I feel it should be possible to just get the squared value and just use that, unfortunately I can't get the code working, here is what I have:

Where _distance is the amount to move, Distance is the alpha value along the spline.

        float distanceMoved = 0;

        float oldDistance = Distance;

        while (distanceMoved < (_distance))
        {
            Vector3 before = Position;
            float oldAlpha = Alpha;
            float oldDist = Distance;
            Distance += _iteration;

            distanceMoved += (before - Position).magnitude;
        }

Notice the line with (before - Position).magnitude, the .magnitude property performs a square root.

I've tried changing it to .sqarMagnitude and say distanceMoved < distance * distance but it has accelerated the rate of movement forwards.

Any ideas what is going wrong or how I can get rid of the square rooting or do this differently entirely?

Answer 1

You shouldn't do a linear search!!! You should opt for a binary search in the first place. Secondly, you should have multiplied the desired distance by itself i.e. desired_distance_to_move * desired_distance_to_move than do a binary or (in case you care not of performance) a linear search for a point with a distance * distance > desired_distance^2 (and < [desired_distance^2 + 1]) if you are doing binary search).

How to do binary search in a situation like this:

a is the estimated step size.

t is the current position on the spline.

distance_2() is a function that returns the square distance without using root obviously

spline() gets you a position on the spline

old_pos = spline(t);
curr_dist_2 = distance_2(old_pos, spline(t + a));
step_size = a;

while (curr_dist_2 < desired_dist_2)
  {
    a += step_size;
    step_size *= 2;
    curr_dist_2 = distance_2(old_pos, spline(t + a));
  }


while (curr_dist_2 > desired_dist_2 + 1 || curr_dist_2 < desired_dist_2)
 {
   step_size /= 2;
   if (curr_dist_2 > desired_dist_2 + 1)
     {
       a -= step_size;
     }
   else
     {
       a += step_size;
     }
   curr_dist_2 = distance_2(old_pos, spline(t + a));
 }

Answer 2

If the curvature of your spline is small enough, there is a method that will speed up things while remaining accurate. The idea is the same as developed in my answer to this question: if iterating by alpha makes you advance by distance, then iterating by K * alpha will make you advance by approximately K * distance as long as K is not too large.

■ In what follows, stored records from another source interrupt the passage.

r2SCAN with HSE06 band edges + a polaron self-interaction correction run on ZnInGaO4 (indium gallium zinc oxide) (R3m), sodium incorporated on the indium sublattice, best-case growth conditions for incorporation, μ_Na = -2.34 eV and μ_In = -2.98 eV with the elemental standard states as zero (remark: not checked against measurements) finished: E_form at the VBM (q = -1) = 5.01 eV
ωB97M-V//ωB97X-D3(BJ) run on the gas-phase dissociative electron attachment e⁻ + WOS2 → WS2⁻ + O (remark: not checked against measurements) finished: thermochemical threshold Eth(0 K) = 3.77 eV
HSE06 run on wurtzite GaN (P63mc), interstitial W, net spin 1 μB at charge +3 and 2 μB at charge +2, in a metastable form at charge +3 (remark: such values missed their lab check) finished: ΔE_rel at q = +3, initial geometry q = +2 = 0.60 eV, Huang–Rhys factor for lattice relaxation after the charge-state change +2 → +3, evaluated in charge state +3 = 16, effective vibrational energy ħΩ of the charge +3 state along the +3/+2 configuration coordinate = 32 meV, ΔE_rel at q = +2, initial geometry q = +3 = 0.69 eV, Huang–Rhys factor for lattice relaxation after the charge-state change +3 → +2, evaluated in charge state +2 = 18, effective vibrational energy ħΩ of the charge +2 state along the +3/+2 configuration coordinate = 33 meV
B3LYP-D4/C-PCM with no outer waters run on C4H8NO4 monocation in an aqueous medium, singlet, protonated at amine N and carboxyl O ×2; ligand, in any protonation state: iminodiacetate finished: O–H bond length for the most positively charged H = 0.978 angstrom, zero-point energy (ZPE) = 360.2 kJ mol⁻¹
r2SCAN+rVV10 run on one Br atom on free-standing monolayer h-BN with a four-atom hole (one N and its three neighbours) whose 6 rim atoms are replaced by O, where the atom lands finished: calculated Γ–Γ electronic gap with 68 membrane atoms per supercell = 0.58 eV
r²SCAN run on AlAs (aluminum arsenide), silicon–oxygen defect pair (Si_{Al}–O_{As}), charge +1, C3v symmetry, local vibrational mode: the 3rd highest of 5, in a phonon gap finished: kinetic energy distribution (KED) fraction for the O atom in the defect = 0.57, fraction of the mode's kinetic energy on an Al atom 1.92 Å from the defect's O (largest fraction among 3 such atoms) = 0.06, KE(Al)/KE(mode) for Al at 1.92 Å from defect O (2nd highest ratio of 3 such atoms) = 0.06, KE(Al)/KE(mode) for Al at 1.92 Å from defect O (3rd highest ratio of 3 such atoms) = 0.06, angular deviation from ⟨111⟩ of the motion of the oxygen atom in the defect = 0 degrees
ωB97M-V/C-PCM//B3LYP-D4 run on the aqueous cleavage of the In-N bond of In(OH)F(H2O)-NHIn(OH)2(H2O) (a cluster model of InN) by HF2⁻, 3 further explicit waters, etchant at 1 mol/L, an alternative to the lowest path found, a path on which the metal first binds the new group (remark: this method missed its lab check; the metal has fewer neighbors than in many solids, so may react far more easily than its film; the metal may hold too few waters; ωB97M-V's barriers on metals are below measured ones; forms with a further bridge, which can be much lower, were left out) finished: Gibbs free energy of activation ΔG‡ at 25 °C for the greatest climb from the reactants or any previously reached minimum = 80.3 kJ mol⁻¹
r2SCAN on r2SCAN+rVV10 geometries run on 2H-MoSe2 (space group P63/mmc) doped with 2.0×10²¹ cm⁻³ arsenic occupying 6.25% of the selenium sites, bulk layered material, ordered neutral dopants, lattice constants fixed at pristine r2SCAN+rVV10 values, SOC neglected (remark: the same calculation in HSE06 missed its lab check) finished: optical effective mass along c of the undoped host in the rigid-band approximation at the same hole concentration = 1.53 mₑ, optical (conductivity) effective mass of holes normal to the c axis (undoped host, RBA, same carrier density) = 0.905 mₑ
HSE06 on r2SCAN geometries run on amorphous In-Ga oxide (In:Ga = 1:2), O atom (bonded to 2 Ga at 1.82 to 1.85 Å), defect-free, quenched sample 2 (remark: such values missed their lab check; a learned potential made the glass) finished: ¹⁷O quadrupolar coupling constant C_Q = 5.31 MHz
PBEsol run on wurtzite ZnO with Mg on 50% of the cation sites, stress-free, one quasi-random Zn24Mg24O48 cell (remark: the same calculation in r2SCAN+rVV10 missed its lab check) finished: ion-clamped dielectric constant perpendicular to c = 3.76, εzz^∞ (z ∥ c) = 3.85
r2SCAN+rVV10 run on amorphous SiO2 surface bearing 1.4 free OH groups per square nanometer, etch step (*O)3Si(OH) + HF(g) + HF(g) → (*O)2SiF(OH) + *OH + HF(g) (HF breaking the Si-O back bond, with a second HF as the proton's relay), surface Si with pre-reaction bonds to O of 1.62, 1.63, 1.65 and 1.66 Å, of which the 1.66 Å one breaks, lateral cell area 1.45 nm² (remark: this method missed its lab check on barriers; a higher saddle may lie on the way; a lower adsorbed state, with the proton already passed, may exist; one patch of a glass that a learned potential made; one site of one small amorphous model; the surface is metastable, as it has a lower form) finished: E(TS) − E(adsorbed reactants) = 0.96 eV
r2SCAN+rVV10 run on Cl/Si(100)-(2×1) with Cl-Si-Si-Cl dimers, etch step (*Si)2(*SiCl)SiCl + H2O(g) → (*Si)2SiCl(OH) + *SiHCl (H2O breaking the Si-Si dimer bond), 1.18 nm² surface cell (remark: its k-points omit Γ, so the gap may be too wide) finished: energy of the highest occupied state of the initial slab, referenced to vacuum = -6.21 eV, slab LUMO energy vs. vacuum before the reaction step = -4.70 eV
PBE0-D3(BJ) run on gaseous WCl(OH)5 finished: R(W-Cl), central atom-ligand = 2.430 angstrom, shortest center-to-ligand W-O distance = 1.857 angstrom, longest center-to-ligand W-O distance = 1.928 angstrom, partial charge on the central W from IAO population analysis = 2.03 e, atoms-in-molecules (AIM) charge of the central W atom = 3.19 e
HSE06 on r2SCAN geometries run on Ta2N (ditantalum nitride) (P-31m), nickel hopping between interstitial positions (remark: not checked against measurements; a hybrid on so coarse a k-mesh is unreliable in a metal) finished: migration energy in the (001) plane = 2.10 eV
transition-state theory on optB88-vdW//r2SCAN+rVV10 run on bare W(110) surface, reaction MoCp2H2 → MoH(C5H5)2* + H* (MoCp2H2 = bis(cyclopentadienyl)dihydridomolybdenum) at a full inhibitor layer of butanethiol (bound by BuSH → C4H9* + S* + ½ H2; 2.7 per nm²), 1.48 nm² supercell, gas pressure 10 Pa (remark: not checked against measurements; a spectator ligand has slipped on or left its metal; an unconfirmed saddle; assumes that the H is carried off; the inhibitors move aside, over an unknown barrier; the top may be a constrained point on the way into the layer; with estimated vibrations) finished: log10(net TOF / s⁻¹) at 150 °C, without competing reactions = 2.4, log10(net TOF / s⁻¹) at 250 °C, without competing reactions = 1.7, log10(net TOF / s⁻¹) at 350 °C, without competing reactions = 1.3
RPBE//r2SCAN+rVV10 run on uncovered monoclinic HfO2 (-111), reaction Hf(SCH3)2* + CH3SH(g) → Hf(SCH3)3* + H* (on O) at a top Hf atom (originally bonded to 6 O), 1.31 nm² surface cell (remark: not checked against measurements; a state may be metastable) finished: reaction energy of the ligand's uptake = 1.35 eV
DD-PBE0 on HSE06 geometries run on monoclinic ZrO2 (P21/c), C on O's site, charge -1, spin 1/2, on the O site with 4 Zr at a mean 2.21 Å, about C1 symmetry, nucleus: C with 4 Zr at 2.17 to 2.28 Å, part of the defect and with the most spin (remark: this charge is never the stable one) finished: A_iso(¹³C) = 21.3 MHz, ¹³C anisotropic hyperfine parameter b (A∥ = a + 2b) = 57.9 MHz, Voronoi spin population of the atom = 0.689 electrons
ωB97X-D3(BJ) run on gaseous HfClBr3⁺, doublet, cation of: tribromochlorohafnium finished: Hf–Cl distance = 2.268 angstrom, shortest distance from the central hafnium atom to a ligand bromine atom = 2.409 angstrom, longest Hf–Br distance from the central atom to a ligand = 2.529 angstrom, minimum bond angle θ(Br–Hf–Br) = 71 degrees, ∠(Br–Hf–Br)_max = 116 degrees, bond angle ∠(Br–Hf–Cl) = 116 degrees
PBEsol with a finer k-mesh on r2SCAN+rVV10 geometries run on (001)-oriented polar orthorhombic Hf0.5Zr0.5O2 (space group Pca2_1) between short-circuited (110)-oriented molybdenum electrodes, 8 cation planes thick, ordered alloy, bcc Mo strained to fit the film, abrupt single-domain model, polarization counted from cubic fluorite, with 1 O added for each outermost cation at its top interface, at the top electrode (remark: the same calculation in r2SCAN+rVV10 missed its lab check; includes any change in the interface's bonding) finished: electron barrier with polarization pointing away from the electrode minus that with it pointing toward the electrode = 0.27 eV
a collision-limit estimate on PBE0-D3(BJ) run on gas-phase reaction SiMe3(OSiH3) → SiMe2(OSiH3) + Me (remark: not checked against measurements) finished: upper limit of log10 k∞ (k∞ in s⁻¹) at 200 °C = -23.0, upper limit of log10 k∞ (k∞ in s⁻¹) at 300 °C = -15.7, upper limit of log10 k∞ (k∞ in s⁻¹) at 400 °C = -10.6
PBEsol on r2SCAN+rVV10 geometries run on TiO2 in the rutile structure with Al on 2 of the Ti sites and 1 O site left vacant in 8 formula units, lowest-energy arrangement considered, +2% biaxial epitaxial strain, (110) film, space group Cm, No. 8, ideal rutile axes ordered a ≤ b (remark: this method missed its lab check) finished: optical dielectric constant along the a axis = 5.68, ε∞ (E ∥ b) = 5.68, high-frequency relative permittivity parallel to the c axis = 6.46
rev-vdW-DF2 run on clean Si0.25Ge0.75(001)-2×1, band of the symmetric Si-H stretch of SiH3 bonded to Si (one mode per cell) at the reacting site after the step SiH4(g) → SiH3* + H* (at the two atoms of one dimer (bare Si and bare Si)), 2.5 nm² cell (remark: the product may have lower forms) finished: band position (harmonic approximation) = 2112 cm-1
CCSD(T)//ωB97X-D3(BJ) run on the gas-phase dissociation SiF(OH)2 → Si(OH)2 + F (remark: not checked against measurements) finished: 0 K bond dissociation energy = 4.54 eV
rev-vdW-DF2 run on Al(N(CH3)2)2* + CuI* → Al(N(CH3)2)2I* + Cu* on the Al-terminated θ-CuAl2(001) surface finished: copper-iodine distance in the activated complex (bond being broken) = 3.01 angstrom, r(Al···I) of the newly forming bond in the transition structure = 2.76 angstrom, rigid-slab imaginary frequency at the first-order saddle point, given as a positive number = 22 cm-1, zero-point energy correction to the forward activation energy = 0.02 eV
r2SCAN-D4//ωB97X-D3(BJ) run on gas-phase dissociation ZrCl4(NHMe2) → ZrCl3(NHMe2) + Cl (remark: not checked against measurements) finished: 0 K bond dissociation energy = 4.76 eV
HSE06 on r2SCAN geometries run on amorphous mixed oxide of indium, gallium and zinc in the atomic proportions 1:1:4, O atom (bonded to 4 Zn; to 3 Zn without the defect; 2.82 Å from the defect) at an O vacancy holding one H (charge -1; as H on metal; the missing O was bonded to 1 In and 3 Zn; nearest metals Zn at 1.6 Å, Zn at 1.8 Å, In at 2.0 Å, Zn at 2.1 Å and Zn at 3.5 Å) (remark: such values missed their lab check; a learned potential made the glass; it may ionize in a larger cell; metals trap two of the electrons, and in HSE06 such forms are almost never as stable as charge +1) finished: ¹⁷O quadrupolar coupling constant C_Q = 2.37 MHz
r2SCAN+rVV10 run on perovskite SrTiO3/BaTiO3 (111) superlattice, 3 and 1 cation planes in turn, stress-free, space group Cm, pseudocubic axes a ≤ b ≤ c (remark: not checked against measurements; omits the quantum motion that keeps real SrTiO3 non-polar) finished: avg. Ti polar shift ∥ a = 0.052 angstrom, mean polar off-centring of titanium along the b axis = 0.058 angstrom, average polar displacement of Ti along c = 0.062 angstrom
PBEsol on HSE06 geometries run on interface model of monoclinic HfO2(001) on a-SiO2, O vacancy with added 2 H (charge +2; 0.9 Å into the monoclinic HfO2 from the interface; nearest its centre are H at 1.0 Å, O at 1.8 Å and Hf at 1.9 Å) in a stack (remark: atoms' shifts narrowly missed their lab check; one small model of the interface) finished: change in initial-state O 1s binding energy caused by the defect at one atom 1.8 Å from its centre = 2.05 eV, change in initial-state Hf 4f binding energy caused by the defect at one atom 1.9 Å from its centre = 1.11 eV, change in initial-state O 1s binding energy caused by the defect at one atom 2.5 Å from its centre = 0.77 eV, change in initial-state Hf 4f binding energy caused by the defect at one atom 2.5 Å from its centre = 0.74 eV, defect-induced ΔEB(O 1s) (initial state, one atom 3.0 Å from the defect center, 3rd highest of 3 distinct values there) = 0.54 eV, initial-state O 1s BE shift due to the defect for the atom with the 2nd highest of 3 distinct values 3.0 Å from its center = 0.66 eV
scalar-relativistic r2SCAN run on pair of neutral He and Nb atoms in vacuum, lowest-energy electronic solution found finished: E_HOMO at R = 0.07 Å = -4.43 eV, E_HOMO at R = 0.1 Å = -4.41 eV, E_HOMO at R = 0.125 Å = -4.41 eV, E_HOMO at R = 0.15 Å = -4.43 eV, E_HOMO at R = 0.2 Å = -4.51 eV, E_HOMO at R = 0.25 Å = -4.56 eV
B2GP-PLYP-D3(BJ)//ωB97X-D3(BJ) run on Br atom loss from gaseous TaBr2 to form TaBr (remark: not checked against measurements; includes a large, rough spin-orbit shift; a ground state's spin is unsure; spin-contaminated) finished: 0 K bond dissociation energy = 4.56 eV
LDA run on vacancy-compensated antipolar Pbca-HfO2 (12.5 cation% La, 6.25 cation% Ti, 3.12% of O sites vacant), fully relaxed, single Hf26La4Ti2O62 SQS (remark: not checked against measurements) finished: smallest of the three pseudocubic lattice parameters = 5.024 angstrom, intermediate-length cell edge in the pseudocubic setting = 5.094 angstrom, largest pseudocubic lattice parameter = 5.189 angstrom
r2SCAN on r2SCAN+rVV10 geometries run on H-covered Ru(0001) (θ = 1 ML, fcc sites), surface Ru atom (bonded to 2 H and 9 Ru, and to 2 C of the adsorbate; 0.2 Å above the adsorbate-free surface's top heavy atom) beside reacted C2H2 (turned into C2H3 (with H from the slab, on Ru)), surface concentration Γ = 0.99 nm⁻² (remark: other products may be lower) finished: Bader effective charge of ruthenium in the ground state = 0.26 e, Bader charge of Ru with the core hole (hole charge included) = -0.07 e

Given your desired distance _distance, the function becomes as ridiculously short as this:

    float const d = 0.001;

    Vector3 oldPosition = Position;

    Distance += d;
    Distance += d * (_distance / (oldPosition - Position).magnitude - 1.0);

Now of course if _distance becomes too large, the approximation no longer works well. You can fix this by doing a small, reasonable number of iterations instead:

    for (int i = 0; i < 10; i++)
        Advance(_distance / 10.0);